Activity
Start at the line in the entries below that contains "[r²SCAN] BaIn2Te4 (barium", stop at the line that contains "[r²SCAN] Fe4Ni5Al10 intermetallic", and output exactly the lines in that span, both ends included.

Material provided

DFT results

[r²SCAN] CaSm2Gd5N8 (calcium samarium gadolinium nitride) (space group I4/mmm): volume per atom = 15.5 Å³ per atom
[r²SCAN+rVV10] BiIn2Te3 (bismuth indium telluride) (space group P-3m1): volume per atom = 31.7 Å³ per atom
[r²SCAN] MgTa2F12 (magnesium tantalum fluoride) (space group R-3): volume per atom = 13.8 Å³ per atom
[r²SCAN] SnV4O12 (tin vanadium oxide) (space group R-3): volume per atom = 15.8 Å³ per atom
[r²SCAN+rVV10] LaOs2B2 (lanthanum osmium boride) (space group Fddd): volume per atom = 15.3 Å³ per atom
[r²SCAN] Cu18Co4Te15 (space group P4mm): volume per atom = 20.6 Å³ per atom
[r²SCAN+rVV10] B2CsInN2 (space group P-6m2), non-spin-polarized: volume per atom = 22.6 Å³ per atom
[r²SCAN] SrY6TcSi8O28 (space group P1): volume per atom = 12.8 Å³ per atom
[r²SCAN] PbGd8O13 (lead gadolinium oxide) (space group R-3m): volume per atom = 14.5 Å³ per atom
[r²SCAN] A15 SbV3: volume per atom = 14.8 Å³ per atom [expt.: volume = 15.07 Å³/atom (diffraction)]
[r²SCAN+U+rVV10] Al4Cr5Se12 (aluminum chromium selenide) (space group P2/m): volume per atom = 22.4 Å³ per atom
[r²SCAN+U] hollandite-type BaO12Ti6 (space group I4/m): volume per atom = 12.1 Å³ per atom
[r²SCAN] BaIn2Te4 (barium indium telluride) (space group I422): volume per atom = 38.6 Å³ per atom
[r²SCAN] Ru2PtSn6 (space group P-3m1): volume per atom = 21.7 Å³ per atom
[r²SCAN+rVV10] Sc15Hf11N27 (scandium hafnium nitride) (space group P3m1): volume per atom = 11.5 Å³ per atom
[r²SCAN] AlC2NSi2 (space group Cmc2_1): volume per atom = 10.4 Å³ per atom
[r²SCAN] zinc titanium nitride (ZnTiN2) (space group P3m1): volume per atom = 10.6 Å³ per atom
[r²SCAN] Ba8SnO6 (space group I4/mmm): volume per atom = 25.8 Å³ per atom
[r²SCAN+rVV10] CsSb2SnTa5W10 (space group C2/m): volume per atom = 19.9 Å³ per atom
[HSE06] FeIn2CrO6 (iron indium chromium oxide) (space group R3): volume per atom = 11.2 Å³ per atom
[r²SCAN+rVV10] AsBiCl3Y (space group P-3): volume per atom = 31.3 Å³ per atom
[r²SCAN] D019 Fe3Sn (space group P6_3/mmc): volume per atom = 14.2 Å³ per atom [expt.: volume = 13.98 Å³/atom (diffraction)]
[HSE06] ordered InTe0.5Se0.5 (space group R3m): volume per atom = 35.3 Å³ per atom
[r²SCAN] LaY3O6 (space group R3): volume per atom = 15.2 Å³ per atom
[r²SCAN+rVV10] Pd2PtBi2Sb (palladium platinum bismuth antimonide) (space group P6_3/mmc): volume per atom = 21.8 Å³ per atom
[r²SCAN] Sc8Al5N4 (scandium aluminum nitride) (space group P6_3/m): volume per atom = 15.8 Å³ per atom
[r²SCAN+rVV10] GeHfLiNaO5 (space group P2_1): volume per atom = 12.4 Å³ per atom
[r²SCAN] Fe4Ni5Al10 intermetallic (space group I4/m): volume per atom = 12.3 Å³ per atom
[r²SCAN] FO5Sr2TaZn (space group Pc): volume per atom = 13.0 Å³ per atom
[r²SCAN] Fe4GaSb (iron gallium antimonide) (space group P-62m): volume per atom = 16.4 Å³ per atom
[r²SCAN] FeCo4Al3 intermetallic (space group P4/mmm): volume per atom = 11.4 Å³ per atom
[r²SCAN] Nb2PtTe4 (niobium platinum telluride) (space group C2/m): volume per atom = 24.0 Å³ per atom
First-principles data

WAlO4 in C2/m by r²SCAN => formation energy -2.71 eV per atom
ZrPtSi2 in R-3m by GGA-PBEsol => formation energy -0.78 eV per atom
TiZr2V in F-43m by GGA-PBEsol => formation energy 0.21 eV per atom
Y2AuZn in Pm by r²SCAN => formation energy -0.67 eV per atom
Mo3SSe2Te3 in P3m1 by LDA (remark: doubtful: it includes the strain energy of another functional's geometry) => formation energy -0.31 eV per atom
Au2InPd2Sb in P-4m2 by r2SCAN+SOC (remark: doubtful: it includes the strain energy of another functional's geometry) => formation energy -0.18 eV per atom
TiNbTa4 in F-43m by HSE => formation energy 0.23 eV per atom
CaRu2Ga3 in P6/mmm by HSE => formation energy -0.42 eV per atom
ordered Hg0.25Cd0.75S0.5Se0.5 in R3m by HSE => formation energy -0.47 eV per atom
KPbSb in P4/nmm by GGA-PBEsol => formation energy -0.25 eV per atom
ordered CuIn0.5Al0.5Te2 in I-4 by r²SCAN => formation energy -0.39 eV per atom
CaRh2C2 in Fddd by GGA-PBEsol => formation energy 0.03 eV per atom
TaZnGaMg in I-4m2 by PBEsol+SOC (remark: doubtful: it includes the strain energy of another functional's geometry) => formation energy 0.11 eV per atom
NbCd3 in Pm-3m by LDA => formation energy 0.07 eV per atom
ordered AgSn0.5Ge0.5Br3 in R3 by r2SCAN+SOC => formation energy -0.69 eV per atom
ordered Mg0.25Cd0.75Te in Amm2 by LDA => formation energy -0.48 eV per atom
DFT results

- ScMg<sub>2</sub>Au<sub>4</sub>Al (space group R-3m): r2SCAN width of hyperbolic range 0.00 eV, mean interband ε2 from 800 to 2500 nm 51
- Rb<sub>2</sub>UPuS<sub>4</sub> (space group P2/m): r2SCAN+rVV10 nearest neighbours (U–S) 2.81 Å, nearest neighbours (Pu–S) 2.83 Å, nearest neighbours (Rb–S) 3.31 Å
- CoMnS3 (space group P-1): HSE06 calculated band gap 0.43 eV
- Mg<sub>4</sub>MnSe<sub>5</sub> (space group Cm): r2SCAN+rVV10 field gradient Vzz (Mn) 0.21 ×10²¹ V/m², field gradient's asymmetry (Mn) 0.24, quadrupole coupling size (Mn) 1.66 MHz, highest NQR line (Mn) 0.494 MHz
- Cu<sub>3</sub>(PF<sub>6</sub>)F<sub>6</sub> (space group Im-3m): r2SCAN energy of formation -2.10 eV per atom
- CaRuIrC<sub>2</sub> (space group I-4m2): r2SCAN mean Bader charge (Ca) 1.45 e, mean Bader charge (Ru) 0.33 e, mean Bader charge (Ir) 0.00 e, mean Bader charge (C) -0.89 e
- Ba<sub>2</sub>Au<sub>3</sub>Ga<sub>4</sub>Al (space group P-4m2): r2SCAN mean Bader charge (Ba) 1.28 e, mean Bader charge (Au) -1.10 e, mean Bader charge (Ga) -0.01 e, mean Bader charge (Al) 0.78 e
- KSbB<sub>2</sub>O<sub>6</sub> (space group Cc): r2SCAN bulk over shear modulus 1.83, longitudinal sound speed 5.36 km/s, transverse sound speed 3.01 km/s, mean sound speed 3.35 km/s, Debye temperature 432 K, minimum lattice thermal conductivity 1.2 W/(m K)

GGA-PBEsol predicts that LiFePb2O6 (space group R3) has an enthalpy of formation of -1.25 eV atom⁻¹.

r2SCAN meta-GGA gives TiSi3C4 (space group #115) (remark: without LO-TO splitting) a highest-frequency Γ mode without LO–TO splitting of 872 cm-1.

GGA-PBEsol gives ordered CdS0.25Se0.75 (space group #47) a density of 6.898 g/cm3, a mean nearest-neighbour (NN) spacing of 2.759 Å, a unit-cell parameter a of 3.933 Å, a cell length b of 5.580 Å, a lattice constant c of 7.883 Å and a Cd-site bond length averaged over the 6 nearest neighbours of 2.786 Å.

GGA-PBEsol predicts that Sr3CaPt4Ga2 (space group #5) has an electronic density of states near the Fermi level (within about 0.4 eV) of 0.452 states/eV per atom, a G_VRH of 34.52 GPa, a Young's modulus E in the Hill approximation of 90.07 GPa, a highest Γ-point phonon frequency of the simulation cell of 215.6 cm-1, an energy of mixing ΔE_mix (reference states: Ca2Pt2Ga and Sr2Pt2Ga, both in space group Immm) of 6.713 meV atom⁻¹ and a ν (Hill average) of 0.305.

SevenNet-0 (machine-learned potential) gives Ba2La2Ag2SeS5 (space group #8) a bulk modulus B of 46 GPa.

MGGAC gives Ce2N2S (space group #164) (remark: doubtful) a m_h* (harmonic average over directions) of 1.211 m_e.

GGA-PBEsol predicts that BaIrGe (space group P4/nmm) has an electronic density of states near the Fermi level (within about 0.2 eV) of 0.753 states/eV per atom, a G_VRH of 20.20 GPa, a Young's modulus E in the Hill approximation of 48.06 GPa, an elastic stiffness constant C11 of 114.0 GPa, an elastic stiffness constant C12 of 34.13 GPa and an elastic stiffness constant C13 of 11.98 GPa.

DFT-LDA predicts that MoGaSb (space group #107) has an enthalpy of formation of -0.08 eV atom⁻¹.

BLYP gives Ba2GaTaO6 (space group #225) (remark: doubtful: it includes the strain energy of another functional's geometry) an enthalpy of formation of -2.83 eV atom⁻¹.

r2SCAN0+SOC gives SnGeS2 (space group Pm) a calculated E_g^dir of 1.794 eV.

GGA-PBEsol predicts that BaCd2O3 (space group #164) has a bulk modulus B of 113 GPa.

GGA-PBEsol gives MgZn2AsClI2 (space group #6) a minimum optical phonon frequency ω_min at the Γ point (imaginary modes negative) of 29.61 cm-1, an average electronic part of the relative permittivity of 5.386 and a polarization-averaged long-wavelength refractive index of 2.321.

- alpha-Al2O3 (space group R-3c), N on O's site next to interstitial H, charge -1, spin 1/2, about C1 symmetry, nucleus: Al with 6 O at 1.88 to 1.97 Å and 1 H at 1.93 Å, 1.93 Å from the atom with the most spin: r²SCAN on HSE06 geometries (remark: this charge is never the stable one; the isotropic part lacks core polarization) ²⁷Al isotropic hyperfine coupling constant -26.8 MHz, b(²⁷Al) = (A∥ − A_iso)/2 3.11 MHz
- wurtzite AlN (space group P63mc), As on N's site, charge +3, spin 1/2, about C1 symmetry, nucleus: Al with 4 N at 1.86 to 1.91 Å, 4.96 Å from the atom with the most spin: r²SCAN on HSE06 geometries (remark: the isotropic part lacks core polarization) ²⁷Al isotropic hyperfine coupling constant 9.68 MHz, b(²⁷Al) = (A∥ − A_iso)/2 2.15 MHz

Formula  Symmetry  Case  Theory  Surface energy γ [J/m2]
orthorhombic PtSi  Pnma, orthorhombic  (010) facet, t<sub>film</sub> = 3.6 Å  PET-OMat-S (machine-learned potential)  1.07
InCl  Cmcm  (100) surface, 8.6 Å film  r²SCAN  0.15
First-principles data

Q: What does vdW-DF-C09 give for Ga2Pd5Pt in I4/mmm (remark: doubtful)?
A: The density of states within about 0.4 eV of the Fermi energy is 0.737 states/eV per atom.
Simulation summary

formula  symmetry  functional  static dielectric constant
Ni3(BO3)2  Pnnm  PBE0  7.4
Calculated properties

Task: estimate the HISS result for CsMnBr3 (cesium manganese bromide) in P63/mmc, #194 ((0001) plane strained biaxially by +1%) (remark: not the ground state).
Answer: calculated band gap 4.4 eV

Q: What does LDA give for Ca2CoBiO6 in C2/m, #12?
A: The calculated band gap is 0.0 eV.

Q: What does HSE06 give for SrMgAg2In2 in P-3m1, #164 ((0001) plane strained biaxially by +0.5%)?
A: The calculated band gap is 0.0 eV.

Task: estimate the r2SCAN result for Mg3Y4Co2 in P2/m, #10 (+1.5% axial strain along [100] at fixed cross-section).
Answer: calculated band gap 0.0 eV

Q: What does evGW0@PBEsol give for CuAgP2O4 in P1, #1 (using the CuAgAs2O4 cell parameters)?
A: The calculated band gap is 4.6 eV.

Q: What does HSE06 give for BaPbGe2O6 in Fm-3m (on the lattice of SrPbGe2O6)?
A: The calculated band gap is 1.2 eV.

Q: What does PBEsol+DMFT give for K2MgCoH6 in P-3m1, #164 (under 2.5 GPa)?
A: The calculated band gap is 0.0 eV.

As measured, Pd2Se (phase not stated) has a band gap of 0 eV (a metal, no gap).
Task: estimate the N12-SX result for Pd2Se in P63/mmc, #194.
Answer: calculated band gap 0.0 eV

Q: What does r2SCAN give for Nb8Co4SnSb3 in Cm?
A: The calculated band gap is 0.0 eV.

Task: estimate the evGW0@r2SCAN result for C10H6B2F4N4 in C2/m, #12 (under 6 GPa).
Answer: calculated band gap 6.3 eV

Task: estimate the r2SCAN result for In4SbSe3 in I4/mmm (+1% biaxial strain in the (001) plane, other dimensions held).
Answer: calculated band gap 0.0 eV

Q: What does LDA give for MnPt2Co in I4/mmm, #139 (remark: not the ground state)?
A: The calculated band gap is 0.0 eV.

Q: What does r2SCAN+D3(BJ) give for BiSbS3 in C2/m, #12 (using the BiSbSe3 cell parameters)?
A: The calculated band gap is 1.0 eV.

Task: estimate the PBEsol+DMFT result for Zr3TiO8 in I-42m (-0.8% biaxial strain in the (001) plane).
Answer: calculated band gap 4.9 eV

Q: What does HSE06 give for TeSe3O in P1, #1 ((001) plane strained biaxially by -1.5%)?
A: The calculated band gap is 1.7 eV.

Task: estimate the HSE06 result for YCo2P2 in P4/nmm, #129.
Answer: calculated band gap 0.0 eV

Answer to this task
[r²SCAN] BaIn2Te4 (barium indium telluride) (space group I422): volume per atom = 38.6 Å³ per atom
[r²SCAN] Ru2PtSn6 (space group P-3m1): volume per atom = 21.7 Å³ per atom
[r²SCAN+rVV10] Sc15Hf11N27 (scandium hafnium nitride) (space group P3m1): volume per atom = 11.5 Å³ per atom
[r²SCAN] AlC2NSi2 (space group Cmc2_1): volume per atom = 10.4 Å³ per atom
[r²SCAN] zinc titanium nitride (ZnTiN2) (space group P3m1): volume per atom = 10.6 Å³ per atom
[r²SCAN] Ba8SnO6 (space group I4/mmm): volume per atom = 25.8 Å³ per atom
[r²SCAN+rVV10] CsSb2SnTa5W10 (space group C2/m): volume per atom = 19.9 Å³ per atom
[HSE06] FeIn2CrO6 (iron indium chromium oxide) (space group R3): volume per atom = 11.2 Å³ per atom
[r²SCAN+rVV10] AsBiCl3Y (space group P-3): volume per atom = 31.3 Å³ per atom
[r²SCAN] D019 Fe3Sn (space group P6_3/mmc): volume per atom = 14.2 Å³ per atom [expt.: volume = 13.98 Å³/atom (diffraction)]
[HSE06] ordered InTe0.5Se0.5 (space group R3m): volume per atom = 35.3 Å³ per atom
[r²SCAN] LaY3O6 (space group R3): volume per atom = 15.2 Å³ per atom
[r²SCAN+rVV10] Pd2PtBi2Sb (palladium platinum bismuth antimonide) (space group P6_3/mmc): volume per atom = 21.8 Å³ per atom
[r²SCAN] Sc8Al5N4 (scandium aluminum nitride) (space group P6_3/m): volume per atom = 15.8 Å³ per atom
[r²SCAN+rVV10] GeHfLiNaO5 (space group P2_1): volume per atom = 12.4 Å³ per atom
[r²SCAN] Fe4Ni5Al10 intermetallic (space group I4/m): volume per atom = 12.3 Å³ per atom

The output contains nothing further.